* Selected passage *
####

A cryptocurrency trading chart showing colourful OHLCV candlesticks with RSI and MACD indicators on a dark screen.

#Cryptocurrency#cryptohopper#candlestick+2 more

A practical guide to candles (OHLCV) for crypto technical analysis

Candles are the oldest piece of trader technology we still use. The Japanese rice market invented them in the 1700s, and pretty much every chart you've ever seen — TradingView, Binance, Cryptohopper, your broker, your exchange — is still drawing them. Every indicator anyone cares about is a function of candle data. Every backtest is a loop over candle data. If you want to reason about the history of a market, rather than just the current state, candles are the only data type that does it.


This article is a practical walkthrough of candle (OHLCV) data: what's inside one, how to pick a timeframe, how indicators fall out, and how to use them cleanly through the Cryptohopper Market Data MCP without torching your weekly quota.

What a candle actually is

Every candle summarises what happened in a fixed time window — one minute, five minutes, one hour, four hours, one day. For that window you get five numbers:

  • Open — the first trade price inside the window.
  • High — the highest trade during the window.
  • Low — the lowest trade.
  • Close — the last trade price when the window ended (or the current price if the window is still open).
  • Volume — the total amount of the base asset that traded inside the window.

That's OHLCV. Five numbers. A series of them, evenly spaced in time, is what a chart is made of. Everything else is derived from this.

The genius of candles is the compression. A one-hour window on a busy pair might contain tens of thousands of individual trades. OHLCV squeezes that down to five numbers that preserve almost everything a trader actually cares about: where did it start, how high did it go, how low, where did it finish, and how much traded through. The gritty tick-level detail is gone, but the shape is intact.

Picking a timeframe

Timeframe choice is the single most-important decision in any candle-based workflow, and it gets under-thought constantly. A quick mental map:

1-minute and 5-minute candles are noisy. They react to individual large trades, microstructure effects, liquidity holes. Good for execution analysis, short-term scalping, or building intra-day signals. Bad for making trend judgements.

15-minute and 1-hour candles are the workhorse. Most intraday technical analysis lives here. Indicators on 1h candles are responsive enough to matter and smooth enough to trust.

4-hour candles are the swing-trader sweet spot. Long enough to filter noise, short enough to catch multi-day moves. Most grid-bot range-finding and swing-trade analysis uses 4h.

Daily candles are the macro view. Noise is basically gone. Trends, regimes, multi-week ranges, and longer-term backtests all live here.

Weekly and monthly candles are for long-horizon investors. Useful for HODL decisions, long-term cycle analysis. Not useful for anything tactical.

The classic setup for most AI-driven technical analysis is a multi-timeframe read: pull 1h and 4h (and maybe daily), and only trust a signal if it agrees across at least two. One-timeframe analysis fools you often; multi-timeframe analysis fools you less.

Lookback — how far back should you ask?

The second most important decision, and the one that most often burns MCP quota unnecessarily.

A few rules of thumb for common indicators:

  • RSI(14) — needs at least 14 candles. 100 is comfortable. 500 is overkill.

####

* Exercise goal *
According to the guide to OHLCV candles above, which market invented candles, and when?

* Entries provided *
####

Simulation summary

Crystal & Space group & Theory & Remark & Mixing enthalpy (reference states: W and Au, both in space group Im$\bar{3}$m) [meV/atom] \\
\hline
WAu & Pm-3m & DFT-LDA & doubtful: it includes the strain energy of another functional's geometry & 725.2 \\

Computed values

| compound | space group | case | method | remark | result |
|---|---|---|---|---|---|
| AgO₄PZn | I-4 | - | hybrid DFT (HSE06) | doubtful: two programs disagree under PBEsol | lattice constant c 8.189 Å |
| InVW | P3m1 | - | TPSS | - | volume 16.3 Å³/atom |
| Au₅CaGa₂ | Immm | - | rev-vdW-DF2 | doubtful: it includes the strain energy of another functional's geometry | energy of formation -0.36 eV/atom |
| B₂FePd | Imma | on the lattice of FeNiB2 | DFT-PBEsol | - | density of states within about 0.2 eV of the Fermi level 0.443 states/eV per atom; spin polarisation near the Fermi level -31.36 %; largest spin moment on one atom 0.673 μB |
| FePd2Zn | I4/mmm | spins parallel | DFT (r2SCAN) | - | density of states within about 0.4 eV of the Fermi level 0.542 states/eV per atom; spin polarisation near the Fermi level -66.83 %; largest spin moment on one atom 3.390 μB |
| MoSi₄Ta₂Ti | Pmm2 | +1% uniaxial strain along [010], other dimensions held | TM | - | density of states within about 0.2 eV of the Fermi level 0.419 states/eV per atom |
| Nb2Ge | I4/mmm | - | DFT-PBEsol | - | bulk modulus 185 GPa |
| CFe₂LaZn₂ | P4/mmm | on the lattice of LaRu2Zn2C | DFT (r2SCAN) | - | elastic constant C44 67.85 GPa; largest spin moment on one atom 2.654 μB |
| TiMnPdCd | Pmmm | - | PET-OMat-S (machine-learned potential) | doubtful: it relaxed to a cell whose proportions differ from the given one's by over 8% | volume 15.8 Å³/atom |
| Pt₃Zn₄ | R-3m | - | SevenNet-l3i5 (machine-learned potential) | - | shear modulus (Hill average) 21.87 GPa; Young's modulus (Hill average) 62.42 GPa; elastic constant C11 183.8 GPa; elastic constant C12 145.7 GPa; elastic constant C13 105.6 GPa; elastic constant C33 203.7 GPa |
| CdSn2ZnO4 | Cmmm | - | DFT (LDA) | - | volume 13.7 Å³/atom |
| MnN₂Se₂ | P-3m1 | - | rev-vdW-DF2 | - | density of states within about 0.2 eV of the Fermi level 0.259 states/eV per atom; spin polarisation near the Fermi level -48.93 %; largest spin moment on one atom 2.720 μB; magnetocrystalline anisotropy (positive for an easy axis) 0.017 meV/atom; magnetocrystalline anisotropy per volume (positive for an easy axis) 0.135 MJ/m³; orbital moment of the most magnetic element 0.029 μB |
| Co₅Mo | Cmmm | - | SOGGA | - | net moment 0.71 μB/atom |
| Br₆HfLi₂ | P-31m | - | MACE-MPA-0+D3(BJ) (machine-learned potential) | without LO-TO splitting | top optical phonon 304 cm-1 |
| CoIr₂Nb | Cmcm | - | DFT (LDA) | - | density of states within about 0.2 eV of the Fermi level 0.563 states/eV per atom |
| GePdTe₃ | C2/m | - | r2SCAN+rVV10 | - | volume 30.3 Å³/atom |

####

* Answer for this exercise *
The Japanese rice market invented them in the 1700s.